One of the things that's bothered me since the rise of Trumpism: I feel I've lost contact with a part of my identity that was dear to me, lost touch with a deeply held value.
I value this: I desire to take people at their word. I don't want to have a strawman image in my head of the people that I disagree with on this issue or that. I want to understand their arguments on their own terms. I want to begin with the assumption that my political opponents are sincere; that their beliefs are based on values that I can respect, even if they are different from mine; that everyone has a story that is worth listening to; that people may have different priorities from me, but nearly everyone wants some vision of good to prevail.

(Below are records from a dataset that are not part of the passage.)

Simulation summary

rock-salt SrTe (space group Fm-3m), +1.2% biaxial strain in the (111) plane; PBEsol; volume: 36.5 Å³/atom
TiAl3 (space group P4/mmm); PBEsol; volume: 16.1 Å³/atom
CuAgBr2 (space group P4/mmm); PBEsol; volume: 20.8 Å³/atom
C15 ZrV2 (space group Fd-3m); PBE+rVV10L; volume: 16.4 Å³/atom [lab value: volume 17.15 Å³/atom (diffraction)]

HSE06 gives NaSiP in P63mc a calculated smallest direct gap of 2.09 eV.

HSE06 predicts that CuC6N4H6 in P21/c has a calculated smallest direct gap of 2.97 eV.

r²SCAN+U predicts that Fe7Ti3O15 in P-1 has a calculated smallest direct gap of 1.42 eV.

HSE06 gives Mg2MnWO6 in R3 a calculated smallest direct gap of 3.43 eV, a ρ of 5.86 g/cm³ and an energy relative to the most stable decomposition products of 16 meV atom⁻¹.

HSE06 predicts that Zn5Te4Se in P3m1 has a calculated smallest direct gap of 1.50 eV.

HSE06 gives CuIn2AsS2 in I-4m2 a calculated smallest direct gap of 0.67 eV and a calculated Eg (with SOC) of 0.66 eV.

HSE06 predicts that NaSH in P21/m has a calculated smallest direct gap of 4.49 eV.

HSE06 gives gadolinium scandate in Ibca a calculated smallest direct gap of 5.26 eV.

PBE0 predicts that gadolinium orthogallate in Pnma has a calculated smallest direct gap of 6.45 eV, a calculated Eg (with SOC) of 6.44 eV, a ρ of 8.14 g/cm³ and an energy relative to the most stable decomposition products of 39 meV atom⁻¹.

r²SCANh predicts that Bi3ScO6 in R-3 has a calculated smallest direct gap of 3.64 eV, a calculated Eg (with SOC) of 3.26 eV, a ρ of 7.95 g/cm³ and an energy relative to the most stable decomposition products of 67 meV atom⁻¹.

HSE06 predicts that Ag2MgSiSe4 in I-42m has a calculated smallest direct gap of 1.85 eV, a calculated Eg (with SOC) of 1.77 eV, a ρ of 4.78 g/cm³ and an energy relative to the most stable decomposition products of 21 meV atom⁻¹.

HSE06 gives Zn4Ta2O9 in P-3c1 a calculated smallest direct gap of 4.87 eV.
Computed values

crystal & space group & system & method & remark & E_vac − E_VBM [eV] \\
\hline
(110) triclinic copper tungstate surface & - & thickness t = 6.9 Å & HISS & not the ground state; doubtful: this k-mesh is coarse for a metal & 8.63 \\
(100) In₂PSb surface & C2, no. 5 & thickness t = 17.5 Å & HSE06 hybrid DFT & - & 5.13 \\
(112̄0) beta-strontium cyanamide surface & - & thickness t = 3.9 Å & r2SCAN meta-GGA & - & 4.94 \\
Gd2O3 & - & (11-20) film, about 7 Å thick & DFT (PBEsol) & - & 4.05 \\
(100) Pb₄SnSSe₄ surface & C2/m, no. 12 & thickness t = 12.3 Å & DFT-LDA & - & 4.92 \\
hashemite (barium chromate) & - & (100) face, thickness t = 9.0 Å & DFT (PBEsol) & - & 5.65 \\
(110) Ra₂TlTaO₆ surface & Fm3̄m, no. 225 & thickness t = 12.0 Å & HSE12s & - & 6.64 \\
HfSn₂S₂Se₄ & - & neutral vacancy on the S sublattice in a sheet, 27 atoms per supercell & SCAN+rVV10 & doubtful & 6.00 \\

Calculated properties

Calculations on AuBe5-type ZrNi5 in F-43m with r2SCAN+D4 yield a volume per atom of 12 Å³ per atom.
In the lab, CrOCl (Pmmn) shows a band gap of 2.8 eV (bulk). Calculations on CrOCl in Pmmn with DFT (PBEsol) yield a computed smallest direct gap of 1.23 eV.
In experiments on MgMoO4 (C2/m), the volume is 13.23 Å³/atom (293 K, diffraction). Calculations on wolframite-type MgMoO4 with r2SCAN+D4 yield a volume per atom of 11 Å³ per atom.
Calculations on LuNi2B2C in I4/mmm with vdW-DF2 yield a net magnetic moment μ of 0.0 μB per atom.
Experiment gives BaSnO3 (Pm-3m) a band gap of 2.97 eV (cubic perovskite, single crystal, 300 K, STEM-EELS). Calculations on cubic BaSnO3 in Pm-3m with PBE+D3 yield a computed Eg of 0.7 eV.
Calculations on orthorhombic ZnGeN2 in Pna21 with revPBE yield a formation energy of 0.0 eV per atom.
Calculations on calcite-type GaBO3 in R-3c (on the r2SCAN structure) with HSE06 with spin-orbit coupling yield a computed smallest direct gap of 6.25 eV.
With OFR2, we obtain for skutterudite CoP3 an isotropic shear modulus of 126 GPa, an orientation-averaged Young's modulus of 298 GPa, an isotropic transverse contraction ratio of 0.187, a stiffness matrix element C11 of 340 GPa, a stiffness matrix element C12 of 68.2 GPa and a stiffness matrix element C13 of 68.2 GPa.
As measured, Pb2O3 (P21/c) has a formation enthalpy of -491.7 kJ/mol (298 K). With HSE06+D3, we obtain for Pb2O3 in P21/c a formation energy of -0.9 eV per atom.
With r2SCAN+D3, we obtain for cubic Laves phase HfMo2 a net magnetic moment μ of 0.0 μB per atom.
Calculations on Na3Sn2ClF6 in R-3c (on the r2SCAN structure) with hybrid DFT (HSE06) yield a computed smallest direct gap of 4.47 eV.
In the lab, BaZrO3 (Pm-3m) shows a formation enthalpy of -1779.4 kJ/mol. Calculations on cubic BaZrO3 in Pm-3m with DFT (PBEsol) yield a formation energy of -3.4 eV per atom.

Calculated properties

amorphous Si3N4 with 4.3 NH2 and 4.3 NH per 100 Å² of surface, reaction MoO2Br2 → MoO2Br2* (in which the surface's Si-N bond parts) at a full inhibitor layer of acetic acid (bound by AcOH + NH2* → C2H3O2* + NH3; 4.3 per nm²), 1.16 nm² periodic slab model by rev-vdW-DF2//r2SCAN+rVV10 (remark: not checked against measurements; its edge-sharing tetrahedra may be unusually reactive; one patch of a glass that a learned potential made; the slab has a lower form) -> ΔETS (vs. separated reactants) 0.14 eV, reaction barrier from the adsorbed state 0.88 eV, inhibitor-induced shift in transition-state energy (inhibited minus uninhibited surface, each at its best site) 0.30 eV, reaction energy before product desorption, relative to the separated reactants -0.78 eV
amorphous SiO2 with 4.1 OH per nm², reaction O-[C5H13O2Si]* + MoF6 → O-MoF5* + [C5H13O2Si]F at a full inhibitor layer of trimethoxy(propyl)silane (bound by Si(nPr)(OMe)3 + H* → SiC5H13O2* + CH4O; 2.8 per nm²), less one molecule per cell,, 1.45 nm² cell by rev-vdW-DF2//r2SCAN+rVV10 (remark: not checked against measurements; from a constrained structure, not a true saddle; one patch of a glass that a learned potential made; the slab has a lower form) -> ΔETS (vs. separated reactants) 1.48 eV, reaction barrier from the adsorbed state 1.92 eV
bare Ru(0001) slab, reaction Ru(dmbd)(CO)3 → C9H9O3Ru* + H* (by C-H scission; Ru(dmbd)(CO)3 = tricarbonyl(2,3-dimethylbutadiene)ruthenium) at a full inhibitor layer of butanal (bound by butanal → C4H7O* + ½ H2; 3.8 per nm²), less one molecule per cell,, 1.57 nm² periodic slab model by optB88-vdW//r2SCAN+rVV10 (remark: not checked against measurements) -> ΔETS (vs. separated reactants) -0.03 eV, reaction barrier from the adsorbed state 0.67 eV, inhibitor-induced shift in transition-state energy (inhibited minus uninhibited surface, each at its best site) 2.84 eV, reaction energy before product desorption, relative to the separated reactants -0.73 eV
amorphous Al2O3 film surface with an areal OH density of 7.2/nm², reaction Mo(CO)6 → Mo(CO)5* + CO at a full inhibitor layer of HCOOH (bound by HCOOH + OH* → CHO2* + H2O; 4.5 per nm²), less one molecule per cell,, 1.11 nm² periodic slab model by optB88-vdW//r2SCAN+rVV10 (remark: not checked against measurements; one patch of a glass that a learned potential made; the slab has a lower form) -> ΔETS (vs. separated reactants) 0.65 eV, reaction barrier from the adsorbed state 1.46 eV, reaction energy before product desorption, relative to the separated reactants 0.54 eV, reaction energy including product desorption, relative to the separated reactants 0.77 eV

orthorhombic ordered Mg0.5Zn0.5S0.75Se0.25 (Cmm2, #35)
functional: PBEsol
formation energy: -1.05 eV per atom

orthorhombic Pt-Fe-Ni compound PtFeNi4 (Pmmm, #47)
functional: PBEsol
formation energy: -0.07 eV per atom

orthorhombic calcium lanthanum telluride Ca3LaTe4 (Cmmm, #65)
functional: vdW-DF2
remark: doubtful: it includes the strain energy of another functional's geometry
formation energy: -1.68 eV per atom

NiSn8 (P-62m)
functional: AM05
formation energy: -0.06 eV per atom

CuNi2AuIn2 (Cmmm)
functional: LDA
remark: doubtful: it includes the strain energy of another functional's geometry
formation energy: -0.02 eV per atom

Cd4SnSe2Te3 (R3m)
functional: BEEF-vdW
remark: doubtful: it includes the strain energy of another functional's geometry
formation energy: -0.35 eV per atom

PtSe2 (P21/c)
functional: SCAN
remark: doubtful: it includes the strain energy of another functional's geometry
formation energy: -0.36 eV per atom

rhombohedral calcium nickel arsenide Ca2Ni3As (R-3m, #166)
functional: TM
remark: doubtful: it includes the strain energy of another functional's geometry
formation energy: -0.36 eV per atom

trigonal ordered Hf0.8Ti0.2S0.2Se1.8 (P3m1, #156)
functional: r2SCAN+rVV10
formation energy: -1.51 eV per atom

tetragonal Cr4BC (I422, #97)
functional: PBEsol
formation energy: -0.23 eV per atom

cubic Mo-Fe compound Mo3Fe (Pm-3n, #223)
functional: HSE06
formation energy: 0.15 eV per atom

Ga2Al2AsSb3 (Fmm2)
functional: BLYP
formation energy: -0.38 eV per atom

orthorhombic radium strontium rhodium oxide RaSr2RhO5 (Immm, #71)
functional: PBEsol
formation energy: -2.23 eV per atom

tetragonal molybdenum niobium cobalt silicide MoNbCo2Si4 (P-4m2, #115)
functional: SevenNet-0 (machine-learned potential)
formation energy: -0.39 eV per atom

MoPtTi (Cmmm)
functional: HSE06
formation energy: -0.48 eV per atom

cubic strontium tungsten fluoride SrWF6 (Fm-3m, #225), initial structure: I4/m
functional: BEEF-vdW
formation energy: -2.97 eV per atom

SrMnSeO6 (P312)
functional: r2SCAN
formation energy: -1.83 eV per atom

Rb2NaAuH6 (I4/mmm)
functional: PBEsol
formation energy: -0.16 eV per atom

MgSnSe2 (P-6m2)
functional: PBEsol
formation energy: -0.68 eV per atom

orthorhombic Ba-Ir-Cu-Zn compound Ba2IrCuZn4 (Amm2, #38)
functional: SOGGA
remark: doubtful: it includes the strain energy of another functional's geometry
formation energy: -0.15 eV per atom

tetragonal Ba-Pd-Au-Bi compound Ba2Pd4AuBi3 (P-4m2, #115)
functional: SevenNet-l3i5 (machine-learned potential)
formation energy: -0.61 eV per atom

L10 PtFe (P4/mmm)
functional: PBEsol
remark: not the ground state
formation energy: -0.18 eV per atom
measured: formation enthalpy = -45.9 kJ/mol (give or take 0.02)

tetragonal CsHBr2 (I4/mcm, #140)
functional: PBEsol
formation energy: -1.20 eV per atom

monoclinic Cr-Pd-Au compound CrPdAu6 (C2/m, #12)
functional: PBEsol
formation energy: 0.00 eV per atom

formula & symmetry & functional & volume [Å³ per atom] & lab value \\
\hline
CdI2-type HfSe$_2$ & - & PET-OMat-S+D3(BJ) (machine-learned potential) & 24.3 & - \\
CMoNTi$_3$ & C2 & GGA-PBE & 12.9 & - \\
CdMgO$_8$Zn$_6$ & Cm & DFT-LDA & 12.0 & - \\
Al$_2$AsIn$_6$Sb$_7$ & Cm & GGA-PBEsol & 32.3 & - \\
HfZr2Si3N8 & P1 & PET-OMAD-S (machine-learned potential) & 11.6 & - \\
Se & C2 & DFT-LDA & 23.0 & Se (P21/c): volume = 30.28 Å³/atom (diffraction) \\
Ca$_3$NiO$_6$Ti & R$\bar{3}$c & GGA-PBEsol & 11.7 & - \\
CdMg$_2$Te$_5$Zn$_2$ & Pm & GGA-PBEsol & 31.3 & - \\
CuPt-type As$_2$GaIn & - & GGA-PBEsol & 25.5 & - \\
Ti3VO8 & C222 & PET-OMat-S (machine-learned potential) & 11.7 & - \\
AsGa$_3$P$_2$ & Cc & PET-OMat-S (machine-learned potential) & 21.8 & - \\
paradamite (AsHO$_5$Zn$_2$) & - & GGA-PBE & 11.8 & volume = 11.64 Å³/atom (diffraction) \\
Si-XII & - & GGA-PBEsol & 17.8 & Si (Fd-3m): volume = 20.02 Å³/atom (298 K, diffraction) \\
hexagonal Si$_2$W & P6$_4$22 & SevenNet-0 (machine-learned potential) & 13.7 & Si2W (I4/mmm): volume = 13.48 Å³/atom (diffraction) \\
K$_3$O$_2$S & P3 & DFT-LDA & 20.3 & - \\
Al$_3$NiPt & P3m1 & GGA-PBE & 15.1 & - \\
O$_8$PbSiZr$_2$ & I$\bar{4}$m2 & MACE-MPA-0+D3(BJ) (machine-learned potential) & 12.7 & - \\
HfTiSi4 & Amm2 & r²SCAN & 15.2 & - \\
AgBiBr$_6$Cs$_2$ & Fm$\bar{3}$m & GGA-PBEsol & 35.0 & - \\
rutile GeO$_2$ & P4$_2$/mnm & PBE+D3(BJ) & 9.8 & volume = 9.26 Å³/atom (diffraction) \\
Ga2PAs & Pmn21 & GFN1-xTB (tight binding) & 23.2 & - \\
LiNaO$_6$Ta$_2$ & R3 & GGA-PBE & 11.6 & - \\
MgS$_4$Zn$_3$ & P3m1 & GGA-PBEsol & 20.0 & - \\
YInSiGeO7 & P1 & GGA-PBE & 13.4 & - \\
FeLiP & P4/nmm & GGA-PBEsol & 13.1 & - \\
PdNiGe & P4/nmm & GGA-PBEsol & 13.3 & - \\
LiSn & P2/m & SevenNet-l3i5 (machine-learned potential) & 20.8 & volume = 20.53 Å³/atom (diffraction) \\
GaAlSb2 & Cm & PET-MAD-S 1.6 (machine-learned potential) & 24.1 & - \\
As$_2$Ta & C2/m & MACE-MPA-0+D3(BJ) (machine-learned potential) & 17.6 & - \\
YNi2B2C & Fmmm & r²SCAN & 10.7 & - \\
YCI & C2/m & PBE+D3(BJ) & 24.0 & volume = 24.03 Å³/atom (diffraction) \\
alpha-CsO$_4$Re & I4$_1$/amd & SevenNet-0 (machine-learned potential) & 23.1 & - \\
Simulation summary

Calculations on Hg8 Ni1 Te12 Zn3 (P1, no. 1) with HSE yield a calculated bandgap energy of 0.74 eV. With r²SCANh, we obtain for Al3 Ga12 P16 Y1 (I-43m, no. 217) an E_form of -0.60 eV per atom. Calculations on the (010) facet of wurtzite-derived beryllium silicon nitride with band alignment in G0W0 (on r²SCAN's bands) yield an ionization energy (G0W0) of 8.45 eV and a depth of the G0W0 conduction band minimum below the vacuum level at the most stable surface of 1.04 eV. Calculations on Pd5 Te1 (C2/m, no. 12) with RPBE yield an E_ads(H) from RPBE of -0.39 eV, an OOH adsorption energy (RPBE) of 4.037 eV and a relative adsorption energy E_ad(H) − E_ad(OOH) at the RPBE level of -4.43 eV.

First-principles data

Task: estimate the PBE+U result for monoclinic CrGe9O20 (C2/m, no. 12).
Answer: highest spin moment of any atom 2.170 Bohr magnetons

Q: What does HSE give for Na2Ti3Cl8 (R-3m)?
A: The highest spin moment of any atom is 1.708 Bohr magnetons.

Q: What does r²SCAN give for orthorhombic Cr3LiO8 (Pnnm, no. 58) (FM ordering)?
A: The highest spin moment of any atom is 2.302 Bohr magnetons.

Task: estimate the PBE+U result for MgAgFeF6 (P321).
Answer: highest spin moment of any atom 4.430 Bohr magnetons

Q: What does HSE give for B8 FeO (P6_3/mmc, no. 194)?
A: The highest spin moment of any atom is 3.452 Bohr magnetons.
Experiment gives FeO (Fm-3m) an ordered moment of 4.03 μB (for Fe, for the composition Fe₀.₉₉O, at 8 K, by neutron diffraction, on a powder).

Task: estimate the r²SCAN result for LaMnGe2O7 (Cmme).
Answer: highest spin moment of any atom 3.740 Bohr magnetons

Q: What does GGA-PBEsol give for LiInFe4O8 (F-43m) (remark: not the ground state; doubtful)?
A: The highest spin moment of any atom is 3.510 Bohr magnetons.

Task: estimate the GGA-PBEsol result for Pb2FeBiO6 (P4/mmm).
Answer: highest spin moment of any atom 3.015 Bohr magnetons

Task: estimate the GGA-PBE result for Ti2Ni3Si (P63/mmc).
Answer: highest spin moment of any atom 0.000 Bohr magnetons

Q: What does GGA-PBE give for tetragonal MnCdTe2 (I-42d, no. 122)?
A: The highest spin moment of any atom is 4.154 Bohr magnetons.

Q: What does r²SCAN give for tetragonal CrRuSr2O6 (I4/m, no. 87)?
A: The highest spin moment of any atom is 2.740 Bohr magnetons.

Q: What does PBE+U give for Eu2Zn2P3 (C2/m)?
A: The highest spin moment of any atom is 6.720 Bohr magnetons.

Calculated properties

At the PBE0@PBE level, cubic MgZnAl$_{4}$O$_{8}$ (F$\bar{4}$3m) shows a calculated bandgap of 6.89 eV.
According to DFT (PBE), monoclinic ZnSiS$_{3}$ (Cc) (+3% [001] uniaxial strain) has a calculated bandgap of 2.46 eV.
According to optB88-vdW, TiSnS4 (P-6m2) has a calculated bandgap of 0.00 eV.
At the HSE06@PBE level, orthorhombic Cd$_{3}$F$_{2}$Br$_{2}$Cl$_{2}$ (Fmmm) (-0.5% [001] uniaxial strain) shows a calculated bandgap of 3.32 eV.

I try not to be naive. Sometimes the values and priorities people have are wrong, worthy of opposition. Often people say and do things that are very, very wrong. But the people themselves are worthy of consideration, compassion, and---well---of being taken seriously. If I didn't think so, what would be the point of engaging, of trying to win people over?
I've always tried to make sure that I stated opposing opinions as fairly as possible, in the same words that the holders of those opinions would use for themselves. I've always tried to deal with people in terms that they and I can agree on. Above all, I've always tried to avoid dismissing people as beyond hope. Everyone, I thought, has some hope of being reached, either with logic or with compassion.
I mean, there's a point beyond which you stop trying, to protect yourself and to save your energies for where they might do some good. But still you try, at least a little, or at least you try to salvage that hope in human nature.
+ + +
Trumpism, I confess, has destroyed some of that in me. I have lost all capacity to give any benefit of the doubt to, say, evangelical Trump supporters, or the purportedly conservative commentators who used to give the appearance of caring about classical liberalism, civil liberties, and subsidiarity. Not to mention the xenophobia, racism, and venom spewed towards immigrants of all types. I can't find compassion in me for any of that. I can't see a perspective in which I share any real values with any of these people, even in the most obscured and smudged and tattered way.
And I feel, in that, that it's me who's lost something. It's troubling. I don't want to be in a situation where I have lost so much hope in any of my fellow citizens. It's like we don't belong to the same country.
+ + +
Which is why I sense an odd sort of hope in the news that our various organizations and social media platforms had been infiltrated by foreign agents intent on sowing discord.
The odd sort of hope comes in this: I have a new way to think better thoughts about my fellow Americans.
It's very odd because once upon a time, I found hope by assuming that people who expressed wrongheaded opinions were sincere, if misguided.
Now I can find hope by assuming that people who express wrongheaded opinions are not sincere at all.
I find that as I tool around Twitter or idly click through the comments section in newspapers, the dumbest and vilest opinions no longer bother me because I assume that they have been produced in a St. Petersburg troll factory with the blinds over the windows, or generated by some bot programmer's machine learning algorithm.
I don't have to worry that a significant fraction of my fellow Americans are completely unhinged, because I can merely assume that the totally unhinged messages don't come from Americans at all. I don't have to despair at being unable to detect good will, because I can simply assume that there is no one of good will behind the messages. There are only algorithms, and pieces of silver.
This assumption makes them easy to ignore. And it has mostly done away with my despair about the condition of the American people (although I am concerned about the impact of said bots on the electorate).
If this vile opinion is probably not real, but is generated by a bot, then I don't have to feel sick that my fellow citizens are holding it.
I suppose some of them might be unusually gullible Americans, who are only parroting things they learned from troll farms and bots. I can't get too upset about gullible people. I can feel hypothetically sorry for these hypothetical real Americans who are generating multiply-exclamation-pointed, red-hatted tirades. But I also can't tell them apart from the bots.
And I'm not about to waste my time and compassion on bots.
+ + +
I feel like I'm missing something somewhere. Messages are coming in. Messages of ignorance and wrong. If a human being were saying such things, it would be worthy of engagement and rebuttal, worthy of trying to seek someone's conversion of heart. But it turns out that only some fraction of the messages are coming from real humans who could potentially be reached by a reply. The rest are generated by a machine or by an industry. Is it our duty to reach back with compassion or not? Does it depend on what fraction of the messengers are human?
Maybe I should go watch Blade Runner again. Perhaps I'll get some moral clarity.